Neubauer is Backpedaling on Her Recent Promises in an Attempt to Mislead Voters
April 1, 2019
[Madison, WI] – Today, it was reported that Supreme Court candidate Lisa Neubauer is walking back a promise to recuse herself from cases involving groups funded by donors to her campaign. At last week’s debate, Neubauer promised she would recuse herself from cases involving a group run by former U.S. Attorney General Eric Holder who is spending $350,000 in support of her election. But now, Neubauer is refusing to tell voters whether she’d recuse herself from cases involving the affiliate groups funded by Holder – including a group that is currently suing to overturn laws passed by Republican lawmakers in last year’s lame-duck session.
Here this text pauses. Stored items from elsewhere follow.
Simulation summary

Task: estimate the DFT-LDA result for Ba4ZrSnO8 (Cmmm).
Answer: heat of formation -3.19 eV per atom

Q: What does DFT-LDA give for ZrNbSiC (P63mc)?
A: The volume per atom is 14.3 Å3/atom.

Task: estimate the HSE result for TiNi5 (Cmmm).
Answer: bulk modulus B 209 GPa

Q: What does mBEEF give for inverse perovskite La3InO?
A: The volume per atom is 25.8 Å3/atom.

Task: estimate the GGA-PBEsol result for ScAlN2 (I41/amd) (-1.5% isotropic strain within the (110) plane) (remark: doubtful).
Answer: ε_s 69.4

Q: What does PBEsol+D3 give for Au2ZnSiSe2Te2 (C2) (remark: doubtful: it includes the strain energy of another functional's geometry)?
A: The heat of formation is -0.11 eV per atom.

Task: estimate the r²SCAN result for YC2 (P6/mmm) (same cell size and shape as YB2).
Answer: density of states within about 0.2 eV of the Fermi energy 0.410 states/eV per atom and avg. Fermi velocity v_F 7.254 10⁵ m/s

Task: estimate the GGA-PBEsol result for SrCa3Ag6Ga2 (R3m).
Answer: heat of formation -0.33 eV per atom

Task: estimate the r²SCAN result for SiGe3 (R-3m).
Answer: lowest optical-branch frequency at the BZ center (negative for an imaginary mode) 58.92 cm^-1

Task: estimate the OFR2 result for D022 TaAl3 (I4/mmm) (+0.75% shear strain between [100] and [001]).
Answer: density of states within about 0.2 eV of the Fermi energy 0.160 states/eV per atom, avg. Fermi velocity v_F 3.232 10⁵ m/s, E_strain 0.308 meV per atom and tangential stress 0.846 GPa

Q: What does r²SCAN give for Ti3Ta2Zn (Cmmm) (remark: doubtful: the cells may differ in a second way, such as a distortion that only some of them made, so their differences needn't come from the stated change)?
A: The density of states within about 0.2 eV of the Fermi energy is 1.117 states/eV per atom, the orientationally averaged unscreened plasma frequency is 3.441 eV and the directionally averaged resistivity–mean free path product is 11.71 10⁻¹⁶ Ω m².

Task: estimate the LDA (VWN) result for CoPdAg2In (P3m1) (+2.4% biaxial strain in the (0001) plane, other dimensions held).
Answer: density of states within about 0.2 eV of the Fermi energy 1.388 states/eV per atom, spin polarization ratio near the Fermi energy -72.82 % and largest on-site spin moment 1.834 Bohr magnetons

Q: What does r²SCAN give for Ca2Nb2O7 (Cmc21)?
A: The heat of formation is -3.18 eV per atom.
Measurements on Ca2Nb2O7 (P21) find a formation enthalpy of -3346 kJ/mol (298.15 K).

Task: estimate the PET-MAD-S 1.6+D3(BJ) (machine-learned potential) result for Sb4S3SeTe2 (R3m) (+1.8% shear, axes [11-20] and [1-100]).
Answer: lowest optical-branch frequency at the BZ center (negative for an imaginary mode) 19.02 cm^-1

Task: estimate the GGA-PBEsol result for TaMo8 (I4/mmm) (+2.25% shear, axes [001] and [100]).
Answer: lowest optical-branch frequency at the BZ center (negative for an imaginary mode) 127.2 cm^-1

Task: estimate the SCAN result for MgRuO4 (Pnc2) (+1.6% isotropic strain within the (001) plane).
Answer: density of states within about 0.4 eV of the Fermi energy 0.621 states/eV per atom

Task: estimate the PET-OMat-S (machine-learned potential) result for Mn5Pt (Cmmm).
Answer: lowest optical-branch frequency at the BZ center (negative for an imaginary mode) 55.26 cm^-1

Q: What does r²SCAN+rVV10 give for Zr3S4Te2 (P3m1) (remark: without LO-TO splitting)?
A: The maximum zone-center phonon frequency (no LO-TO splitting) is 327 cm^-1.

Task: estimate the PET-OMAD-S (machine-learned potential) result for NaZr2BiTe2 (R-3m) (pressurized to 3 GPa) (remark: doubtful: it relaxed to a cell whose proportions differ from the given one's by over 8%).
Answer: volume per atom 25.5 Å3/atom

Task: estimate the HSE result for Cu3As (Pm-3m).
Answer: volume per atom 24.2 Å3/atom
In experiments on Cu3As (P-3c1), the volume is 13.48 Å³/atom (diffraction).

Q: What does SCAN give for Rh3Pt (I4/mmm)?
A: The volume per atom is 13.8 Å3/atom.

Q: What does GGA-PBEsol give for Cu7Si (Fm-3m)?
A: The volume per atom is 11.4 Å3/atom.

Q: What does PET-OMAD-S+D3(BJ) (machine-learned potential) give for PCl3 (P-1) (remark: without LO-TO splitting)?
A: The maximum zone-center phonon frequency (no LO-TO splitting) is 486 cm^-1.

Q: What does HISS give for Mg3Hg2SSe4 (R3m)?
A: The calculated band gap is 1.37 eV.

Task: estimate the r²SCAN result for anti-ThCr2Si2-type Er2BiO2 (I4/mmm).
Answer: density of states within about 0.2 eV of the Fermi energy 2.020 states/eV per atom, spin polarization ratio near the Fermi energy -94.58 % and largest on-site spin moment 2.782 Bohr magnetons

Task: estimate the GGA-PBEsol result for Mg7S3Te4 (Imm2).
Answer: elastic Debye temperature θ_D 226.1 K and directionally averaged hole effective mass (harmonic mean) 0.461 mₑ

Task: estimate the GGA-PBEsol result for Li3VTe4 (P-43m).
Answer: heat of formation -0.53 eV per atom

Q: What does HSE give for AlBAs2 (P-4m2) (-0.75% isotropic strain within the (001) plane)?
A: The calculated band gap is 1.16 eV.

Q: What does rev-vdW-DF2 give for La3FeNiAu2 (Cm) (remark: not the ground state)?
A: The density of states within about 0.4 eV of the Fermi energy is 0.948 states/eV per atom, the spin polarization ratio near the Fermi energy is -25.13 % and the largest on-site spin moment is 1.774 Bohr magnetons.

Task: estimate the MS2 result for BaAuIn2Si (I4mm).
Answer: density of states within about 0.2 eV of the Fermi energy 0.328 states/eV per atom

Q: What does r²SCAN give for RbKScF5 (Pmmm)?
A: The heat of formation is -3.65 eV per atom.

Q: What does AM05 give for Hf2TaV3N6 (R32) (on the lattice of Hf2TaNb3N6)?
A: The density of states within about 0.4 eV of the Fermi energy is 0.498 states/eV per atom.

First-principles data

We ran LDA on Ag$_2$GaTe$_4$V in I-4 (+2% strain applied along the [001] axis) and found that its net magnetization is 0.25 μB/atom.

We ran r²SCAN on Cr$_2$Ni$_2$O$_7$ in C2/m and found that its net magnetization is 0.55 μB/atom.

When Re2SSeTe2 in P3m1, no. 156 (on the lattice of W2SSeTe2) is calculated with rev-vdW-DF2, the net magnetization is 0.00 μB/atom.

When Mn3ZnC in Pm-3m (spins ferromagnetic) is calculated with rSCAN, the net magnetization is 1.74 μB/atom. Experiment gives Mn3ZnC (perovskite, Pm-3m) a saturation moment per atom of 0.6 μB.

We ran GGA-PBE on Fe$_2$MnNi$_{12}$Pt in R-3m and found that its net magnetization is 1.01 μB/atom.

When Be$_3$CoFe$_8$O$_{16}$ in P-4m2 is calculated with r²SCAN, the net magnetization is 1.31 μB/atom.

We ran GGA-PBEsol on Co$_3$PtRh in R3m (under biaxial strain of +1.6% in the (0001) plane, other dimensions fixed) and found that its net magnetization is 1.21 μB/atom.

We ran TPSS on CoMnNiPt in Pmm2 (-0.5% equibiaxial strain in (100)) and found that its net magnetization is 1.54 μB/atom.

When Cr$_2$F$_{13}$Na$_5$ in C2/m is calculated with PBE+U, the net magnetization is 0.20 μB/atom.

We ran revTPSS on Na4FeO3 in Cc (+2% uniaxial strain along [001], other dimensions held) and found that its net magnetization is 0.50 μB/atom.

We ran r²SCAN on BaMn$_4$NbO$_8$ in P4/m and found that its net magnetization is 0.00 μB/atom.

When perovskite F$_3$KNi (+0.75% equibiaxial strain in (001)) is calculated with GGA-PBEsol (remark: not the ground state), the net magnetization is 0.40 μB/atom.

When a two-dimensional crystal of ordered FeSe$_{0.5}$Te$_{0.5}$ is calculated with HSEsol, the net magnetization is 1.52 μB/atom.

When MnO$_5$SiZn$_2$ in P4/nmm is calculated with r²SCAN, the net magnetization is 0.56 μB/atom.

When CoMn in P4/mmm (under biaxial strain of -3% in the (110) plane, other dimensions fixed) is calculated with WC, the net magnetization is 0.30 μB/atom.

We ran r²SCAN on Cr$_4$N$_5$Zr in I4/mmm and found that its net magnetization is 1.13 μB/atom.

When FeSnF4 in Cmmm (on the lattice of FeCoF4) is calculated with revPBE, the net magnetization is 0.67 μB/atom.

We ran r²SCAN on AuF$_3$Ni in R-3 and found that its net magnetization is 0.40 μB/atom.

When NiPtSi in I-4m2 (at the lattice parameters of PtPdSi) is calculated with rSCAN, the net magnetization is 0.05 μB/atom.

When MnCu2O3 in Pmmn is calculated with r²SCAN, the net magnetization is 0.00 μB/atom.

When CuScAsCl in R3m is calculated with r2SCAN+D3(BJ), the net magnetization is 0.15 μB/atom.

We ran LAK on O$_5$VW in Pmn2$_1$ (+1.2% equibiaxial strain in (001)) and found that its net magnetization is 0.14 μB/atom.

We ran r²SCAN on CoFe$_3$ in P4/mmm and found that its net magnetization is 2.45 μB/atom. Experiment gives CoFe3 (phase not stated) a saturation moment per atom of 2.5 μB (approximate peak value of Fe-Co alloys near this composition).

We ran GGA-PBE on B2 MnZn (+0.8% equibiaxial strain in (001)) and found that its net magnetization is 0.00 μB/atom.

When spinel CoCr2O4 in Fd-3m (-1.6% biaxial strain in the (001) plane) is calculated with GGA-PBEsol, the net magnetization is 1.27 μB/atom. In the lab, unstrained CoCr2O4 (spinel, Fd-3m) shows a saturation moment per atom of 0.0257 μB (4 K).

When FeGaInO$_4$ in R3m is calculated with rVV10 (remark: not the ground state), the net magnetization is 0.59 μB/atom.

When Hf2WTiO8 in Cmm2 (-3.6% uniaxial strain along [001], other dimensions held) is calculated with GGA-PBEsol, the net magnetization is 0.14 μB/atom.

We ran AM05 on MnCoNi6 in P4/mmm (+0.8% biaxial strain in the (001) plane) and found that its net magnetization is 1.10 μB/atom.

When Cr$_2$O$_4$Si in Fddd is calculated with LDA, the net magnetization is 0.00 μB/atom.

We ran GGA-PBEsol on Fe$_6$NiPd in P4/mmm (-1.5% equibiaxial strain in (001)) and found that its net magnetization is 2.12 μB/atom.

We ran revPBE on Co$_3$Ni$_3$Pt in R3m (+2% strain applied along the [0001] axis) and found that its net magnetization is 1.04 μB/atom.

When CoLaO$_2$S in Pmm2 is calculated with LDA+U, the net magnetization is 0.42 μB/atom.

monoclinic ScInN2 in P2/m, In-site Si (Si_In) (site 2 of 3), with 25% silicon by mBJ → calculated maximum bandgap in the neighbourhood of the Fermi energy 1.997 eV, calculated E_LUMO − E_HOMO 0.000 eV
Sb4Se3Te3, two-dimensional crystal by DFT (r2SCAN) → calculated maximum bandgap in the neighbourhood of the Fermi energy 0.426 eV, calculated E_LUMO − E_HOMO 0.426 eV
monoclinic GaB5As6 in Cm, As-site Si (Si_As) (site 5 of 6), sublattice concentration 1/18 by DFT (PBEsol) → calculated maximum bandgap in the neighbourhood of the Fermi energy 0.414 eV, calculated E_LUMO − E_HOMO 0.000 eV
monoclinic Y4Sc2In2SN7 in Cm, closely spaced dopants by DFT (LDA) → calculated maximum bandgap in the neighbourhood of the Fermi energy 0.275 eV, calculated E_LUMO − E_HOMO 0.000 eV
Bi2Sb2SeS3Te2, neutral S antisite on the Sb site (S_Sb) (3-fold site) in a sheet, cell size N_atoms = 20 by DFT (PBE) → calculated maximum bandgap in the neighbourhood of the Fermi energy 0.767 eV, calculated E_LUMO − E_HOMO 0.000 eV
tungsten(IV) sulfide (WS2), two-dimensional crystal by hybrid DFT (HSE06) → calculated maximum bandgap in the neighbourhood of the Fermi energy 2.401 eV, calculated E_LUMO − E_HOMO 2.401 eV
MoWO6 in P4mm, neutral W-on-Mo antisite, 32-atom cell by SCAN → calculated maximum bandgap in the neighbourhood of the Fermi energy 0.509 eV, calculated E_LUMO − E_HOMO 0.509 eV
tetragonal cobalt difluoride (CoF2) in P42/mnm, Co-site Cu (Cu_Co), doped at 1 in 8, biaxially strained by -1.6% in the (001) plane by DFT (r2SCAN) → calculated maximum bandgap in the neighbourhood of the Fermi energy 1.176 eV, calculated E_LUMO − E_HOMO 0.287 eV
monoclinic caesium dihydrogen phosphate (CsH2PO4) in P21/m, neutral missing Cs atom (v_Cs), cell size N_atoms = 32 by MS2 → calculated maximum bandgap in the neighbourhood of the Fermi energy 5.778 eV, calculated E_LUMO − E_HOMO 0.107 eV
tetragonal SiGe3 in P-4m2 by GFN1-xTB (tight binding) → calculated maximum bandgap in the neighbourhood of the Fermi energy 0.203 eV, calculated E_LUMO − E_HOMO 0.203 eV
orthorhombic HfZr3O8 in Pmm2, Zr-site Y (Y_Zr) (site 2 of 2), sublattice concentration 1/12 by DFT (PBE) → calculated maximum bandgap in the neighbourhood of the Fermi energy 4.110 eV, calculated E_LUMO − E_HOMO 0.000 eV
molybdenite (molybdenum(IV) sulfide) in P63/mmc, Mo-site Re (Re_Mo), sublattice concentration 1/8 by DFT (LDA) → calculated maximum bandgap in the neighbourhood of the Fermi energy 0.569 eV, calculated E_LUMO − E_HOMO 0.000 eV
rhombohedral Mg2GeSiO6 in R3, neutral Ge self-interstitial (Ge_i), cell size N_atoms = 40 by RPBE → calculated maximum bandgap in the neighbourhood of the Fermi energy 2.059 eV, calculated E_LUMO − E_HOMO 2.059 eV
orthorhombic MgInAlO4 in Imma, neutral missing O atom (v_O) (next to 2 Al, 1 In and 1 Mg), cell size N_atoms = 28 by HSE06@PBE → calculated maximum bandgap in the neighbourhood of the Fermi energy 2.946 eV, calculated E_LUMO − E_HOMO 2.946 eV
hexagonal CaFCl in P63/mmc, Ca-site La (La_Ca), sublattice concentration 1/8 by HSE06+D3(BJ)-ATM → calculated maximum bandgap in the neighbourhood of the Fermi energy 6.039 eV, calculated E_LUMO − E_HOMO 0.312 eV, total spin magnetic moment of the cell 1 μ_B, maximum local spin moment 0.249 μ_B
trigonal CaMg2Bi2 in P-3m1 by vdW-DF-cx → calculated maximum bandgap in the neighbourhood of the Fermi energy 0.695 eV, calculated E_LUMO − E_HOMO 0.695 eV
trigonal AlGaB2P4 in P3m1, neutral Ga antisite on the B site (Ga_B) (site 2 of 2), cell size N_atoms = 32 by DFT (PBEsol) (remark: doubtful) → calculated maximum bandgap in the neighbourhood of the Fermi energy 0.268 eV, calculated E_LUMO − E_HOMO 0.268 eV
aluminum trichloride (AlCl3), neutral missing Al atom (v_Al) in a sheet, cell size N_atoms = 32 by HSE06@PBE → calculated maximum bandgap in the neighbourhood of the Fermi energy 2.529 eV, calculated E_LUMO − E_HOMO 2.084 eV, total spin magnetic moment of the cell 1 μ_B, maximum local spin moment 0.229 μ_B
rutile GeO2 in P42/mnm, Ti substituting for Ge, 1 in 8 by r2SCAN0 → calculated maximum bandgap in the neighbourhood of the Fermi energy 4.908 eV, calculated E_LUMO − E_HOMO 4.908 eV; vs observed: undoped GeO2 (rutile, P42/mnm): band gap = 4.68 eV (10 K, optical absorption)
rhombohedral Zn2SSe in R3m, neutral missing Se atom (v_Se), cell size N_atoms = 28 by PBE0@PBE → calculated maximum bandgap in the neighbourhood of the Fermi energy 3.642 eV, calculated E_LUMO − E_HOMO 3.642 eV
rhombohedral ScInAl2O6 in R3, neutral missing In atom (v_In), cell size N_atoms = 40 by DFT (PBE) → calculated maximum bandgap in the neighbourhood of the Fermi energy 3.314 eV, calculated E_LUMO − E_HOMO 0.000 eV
SnGe2N4 in Imma, neutral Sn-on-Ge antisite (6-fold site), 28-atom cell by AM05 → calculated maximum bandgap in the neighbourhood of the Fermi energy 0.677 eV, calculated E_LUMO − E_HOMO 0.677 eV
cubic trisodium bismuthide, Bi-site Sb (Sb_Bi), sublattice concentration 1/8 by HSE06+D3(BJ) → calculated maximum bandgap in the neighbourhood of the Fermi energy 0.222 eV, calculated E_LUMO − E_HOMO 0.222 eV; vs observed: Na3Bi (6-layer polytype, P63/mmc): band gap = 0.07 eV (film, 3 layers, 4.5 K, scanning tunnelling spectroscopy)
W4S3Se3Te2 in P3m1 by r2SCAN+rVV10 → calculated maximum bandgap in the neighbourhood of the Fermi energy 0.471 eV, calculated E_LUMO − E_HOMO 0.471 eV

DFT results

We ran r2SCAN on ScMgNiIn (space group F$\bar{4}$3m) and found that its formation energy from the elements is -0.30 eV/atom.

We ran r2SCAN+rVV10 on KAuTe (space group Cmcm) and found that its formation energy from the elements is -0.69 eV/atom.

When Li$_{3}$AlP$_{2}$ (space group P$\bar{4}$m2) is calculated with r2SCAN+rVV10, the formation energy from the elements is -0.60 eV/atom.

When LaPd$_{2}$Ga$_{2}$ (space group I4/mmm) is calculated with r2SCAN, the formation energy from the elements is -0.83 eV/atom.

When Cs3Na2GeAs3 (space group P-62m) is calculated with r2SCAN+rVV10, the formation energy from the elements is -0.54 eV/atom.

We ran HSE06 on Ca$_{6}$SiN$_{2}$Se (space group P4/mmm) and found that its formation energy from the elements is -1.02 eV/atom.

When Na$_{2}$LuZn$_{3}$Ge$_{3}$ (space group P3m1) is calculated with r2SCAN, the formation energy from the elements is -0.30 eV/atom.

When NaCa2AgSb2 (space group P21/m) is calculated with HSE06, the formation energy from the elements is -0.84 eV/atom.

We ran r2SCAN on MgBi (space group P$\bar{3}$m1) and found that its formation energy from the elements is -0.18 eV/atom.

When strontium chloride hydroxide (space group P6$_{3}$mc) is calculated with r2SCAN, the formation energy from the elements is -2.35 eV/atom.

When scandium sesquioxide (space group R$\bar{3}$c) is calculated with r2SCAN+rVV10, the formation energy from the elements is -3.88 eV/atom. Measurements on Sc2O3 (Ia-3) find a formation enthalpy of -1908 kJ/mol (298 K, Kubaschewski thermochemical tables).

When YReC (space group C2/m) is calculated with r2SCAN+rVV10, the formation energy from the elements is -0.17 eV/atom.

We ran r2SCAN+rVV10 on Hf$_{2}$In$_{3}$CCl$_{2}$ (space group P$\bar{3}$m1) and found that its formation energy from the elements is -1.05 eV/atom.

We ran r2SCAN on CeReN$_{3}$ (space group Pm$\bar{3}$m) and found that its formation energy from the elements is -0.90 eV/atom.

We ran r2SCAN+rVV10 on CsPbBiS$_{3}$ (space group P3m1) and found that its formation energy from the elements is -0.84 eV/atom.

We ran r2SCAN+rVV10 on LaZnSbO (space group P4/nmm) and found that its formation energy from the elements is -1.97 eV/atom.

When K$_{2}$CuGaP$_{2}$ (space group Pmmn) is calculated with r2SCAN+rVV10, the formation energy from the elements is -0.50 eV/atom.

We ran PBE on La$_{2}$Ge (space group I4/mcm) and found that its formation energy from the elements is -0.55 eV/atom.

When Li$_{6}$CuSi$_{2}$ (space group R$\bar{3}$m) is calculated with r2SCAN, the formation energy from the elements is -0.21 eV/atom.

When Ti$_{2}$NiN (space group Cmcm) is calculated with r2SCAN, the formation energy from the elements is -1.15 eV/atom.

We ran r2SCAN on Li$_{2}$OsP$_{2}$ (space group P4/mbm) and found that its formation energy from the elements is -0.63 eV/atom.

When CuCoS$_{4}$ (space group P2$_{1}$/c) is calculated with r2SCAN, the formation energy from the elements is -0.31 eV/atom.

We ran r2SCAN on cubic Ca2H6Mn (space group Fm-3m) and found that its formation energy from the elements is -0.52 eV/atom.

We ran r2SCAN+rVV10 on Na$_{2}$Si$_{2}$Se$_{5}$ (space group Cmcm) and found that its formation energy from the elements is -0.85 eV/atom.

We ran r2SCAN on KBaNiGa (space group Cmcm) and found that its formation energy from the elements is -0.25 eV/atom.

When Sr$_{2}$Cu$_{3}$O$_{5}$ (space group Cmmm) is calculated with rev-vdW-DF2, the formation energy from the elements is -1.64 eV/atom.

When Tl$_{2}$HgS$_{2}$ (space group P2$_{1}$/c) (spin-paired calculation) is calculated with r2SCAN+rVV10, the formation energy from the elements is -0.32 eV/atom.

We ran PBEsol on 1T-palladium ditelluride and found that its formation energy from the elements is -0.37 eV/atom. In experiments on it, the formation enthalpy is -75.75 kJ/mol (298.15 K, solution calorimetry).

When Re$_{3}$Ir (space group P6$_{3}$/mmc) is calculated with r2SCAN, the formation energy from the elements is -0.24 eV/atom.

We ran r2SCAN+rVV10 on Ca2NiIrN2 (space group P42/mnm) and found that its formation energy from the elements is -0.80 eV/atom.

We ran optB86b-vdW on NaCdP (space group Pnma) and found that its formation energy from the elements is -0.36 eV/atom.

When BiSbO$_{3}$ (space group P2$_{1}$/c) is calculated with r2SCAN, the formation energy from the elements is -1.36 eV/atom.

Crystal; Symmetry; Case; Functional; Remark; Result
Ta3Nb3C2N4; Cm; at 5 GPa; DFT (PBE); -; DOS within ~0.4 eV of EF 0.330 states/eV per atom
HfNbSi2O8; P2; -; DFT (r2SCAN); doubtful: the average over energy may be far from the value at the Fermi level itself, and can even change the other way; DOS within ~0.4 eV of EF 0.311 states/eV per atom
TiMo3S8; P-6m2; -3% biaxial strain in the (0001) plane; r2SCAN+rVV10; doubtful: the average over energy may be far from the value at the Fermi level itself, and can even change the other way; DOS within ~0.4 eV of EF 0.115 states/eV per atom
Pt4S3Se3Te2; Pm; +4.5% uniaxial strain along [100]; vdW-DF-C09; -; "DOS within ~0.4 eV of EF 0.256 states/eV per atom; E_strained − E_unstrained 3.767 meV/atom; applied uniaxial stress (σ > 0 for tension) 1.270 GPa"
MnFePtPd; P4mm; on the lattice of MnFePtNi; DFT (PBE); -; "DOS within ~0.4 eV of EF 0.876 states/eV per atom; max. atomic spin moment ms 3.572 Bohr magnetons"
MnNiO2; P2/m; -; DFT (PBEsol); -; "DOS within ~0.4 eV of EF 0.769 states/eV per atom; max. atomic spin moment ms 4.098 Bohr magnetons"
YTaAg2Cu8; R3m; -1% biaxial strain in the (0001) plane; DFT (PBE); -; "DOS within ~0.4 eV of EF 0.443 states/eV per atom; E_strained − E_unstrained 2.391 meV/atom; direction-averaged in-plane stress σip (positive for tension) -2.492 GPa"
NbTi3O8; C2/m; -3% biaxial strain in the (001) plane, other dimensions held; GFN1-xTB (tight binding); -; "DOS within ~0.4 eV of EF 0.379 states/eV per atom; E_strained − E_unstrained 18.45 meV/atom; direction-averaged in-plane stress σip (positive for tension) -11.05 GPa"
InGe2TaTe8; Cm; +1.5% uniaxial strain along [010], other dimensions held; PBE+D3(BJ); -; "DOS within ~0.4 eV of EF 0.321 states/eV per atom; E_strained − E_unstrained 1.150 meV/atom; applied uniaxial stress (σ > 0 for tension) 1.004 GPa"
WZrS3Se; P3m1; on the lattice of WMoS3Se; PBE+D3(BJ); -; DOS within ~0.4 eV of EF 0.358 states/eV per atom
Nb2PtPdSi2; Pmn2_1; +3% biaxial strain in the (001) plane; DFT (r2SCAN); -; DOS within ~0.4 eV of EF 0.514 states/eV per atom
GdFe4Al8; I4/mmm; -; DFT (PBEsol); -; "DOS within ~0.4 eV of EF 0.582 states/eV per atom; spin polarization around the Fermi energy -28.66 %; max. atomic spin moment ms 6.909 Bohr magnetons"
HfZrTi4N6; P3m1; -; DFT (PBE); -; DOS within ~0.4 eV of EF 0.409 states/eV per atom
Nb2TiVO8; Cm; -1.6% biaxial strain in the (001) plane; DFT (r2SCAN); -; "DOS within ~0.4 eV of EF 0.210 states/eV per atom; spin polarization around the Fermi energy 51.63 %; max. atomic spin moment ms 1.327 Bohr magnetons"
Hf2Zr4C3N3; C2/m; +2.4% biaxial strain in the (100) plane, other dimensions held; DFT (PBE); -; "DOS within ~0.4 eV of EF 0.261 states/eV per atom; E_strained − E_unstrained 24.86 meV/atom; direction-averaged in-plane stress σip (positive for tension) 12.78 GPa"
TaNbC2; P-6m2; on the lattice of TaNbN2; DFT (PBEsol); -; DOS within ~0.4 eV of EF 0.694 states/eV per atom
Ta3VC4; Cmmm; -; LAK; -; DOS within ~0.4 eV of EF 0.359 states/eV per atom
Ti3Mo5N8; Pmm2; +3% uniaxial strain along [001], other dimensions held; r2SCAN+rVV10; -; DOS within ~0.4 eV of EF 0.326 states/eV per atom
Sn6SiC5; Cm; at 2 GPa; DFT (LDA); -; DOS within ~0.4 eV of EF 0.269 states/eV per atom
HfTiN2; C2/m; -; LAK; -; DOS within ~0.4 eV of EF 0.388 states/eV per atom
CuAl5; P-3m1; -; DFT (LDA); -; DOS within ~0.4 eV of EF 0.356 states/eV per atom
WMoTa2S8; P3m1; at 3 GPa; DFT (r2SCAN); -; DOS within ~0.4 eV of EF 0.313 states/eV per atom
Ti6CN5; C2/m; -; DFT (r2SCAN); -; DOS within ~0.4 eV of EF 0.354 states/eV per atom
Fe3Co10Pt; P3m1; -; DFT (PBE); -; "DOS within ~0.4 eV of EF 1.147 states/eV per atom; spin polarization around the Fermi energy -45.65 %; max. atomic spin moment ms 2.397 Bohr magnetons"
WMo3N4; P3m1; P3m1 order with 6% unlike pairs; DFT (PBE); -; DOS within ~0.4 eV of EF 0.381 states/eV per atom
TaMoS4; P-3m1; -1.6% biaxial strain in the (10-10) plane; PBE+D3(BJ); -; "DOS within ~0.4 eV of EF 0.317 states/eV per atom; E_strained − E_unstrained 4.494 meV/atom; direction-averaged in-plane stress σip (positive for tension) -2.422 GPa"
Fe7PtPd6; P4/mmm; -; DFT (PBE); -; "DOS within ~0.4 eV of EF 0.713 states/eV per atom; spin polarization around the Fermi energy -56.66 %; max. atomic spin moment ms 2.957 Bohr magnetons"
VNb2N3; C2/m; -; DFT (PBEsol); -; DOS within ~0.4 eV of EF 0.569 states/eV per atom
CrNbN2; P4/mmm; spins alternating (110) planes; DFT (PBEsol); doubtful; DOS within ~0.4 eV of EF 0.478 states/eV per atom
W3MoS4Te4; Pm; +3% uniaxial strain along [010], other dimensions held; r2SCAN+rVV10; -; DOS within ~0.4 eV of EF 0.270 states/eV per atom
pyrite-type PdSb2; -; -; DFT (PBE); doubtful; DOS within ~0.4 eV of EF 0.307 states/eV per atom
Pd8In2Se; P4/mmm; +6.75% shear strain between [100] and [001]; optB88-vdW; -; DOS within ~0.4 eV of EF 0.353 states/eV per atom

Neubauer’s refusal to commit to recusing herself from these cases is in stark contrast to her campaign rhetoric calling for stronger recusal rules. Once again, Neubauer is telling voters to “do as I say, not as I do.”
Read the full write-up here or find excerpts below.
Lisa Neubauer won’t say if she’ll sit out cases for groups funded by former AG Eric Holder
Milwaukee Journal Sentinel
April 1, 2019
Supreme Court candidate Lisa Neubauer said at last week’s debate that she would sit out cases involving a group run by former U.S. Attorney Eric Holder.
That was very clear.
But would Neubauer recuse herself on cases involving groups that are funded by Holder’s group, the National Democratic Redistricting Committee?
That is much less clear.
And perhaps more important.
That’s because Holder’s group is not really doing any campaign work on its own for Neubauer, though the former Obama official did stump for her last month in her race against appeals court judge Brian Hagedorn, the favorite of conservatives. Their election is Tuesday.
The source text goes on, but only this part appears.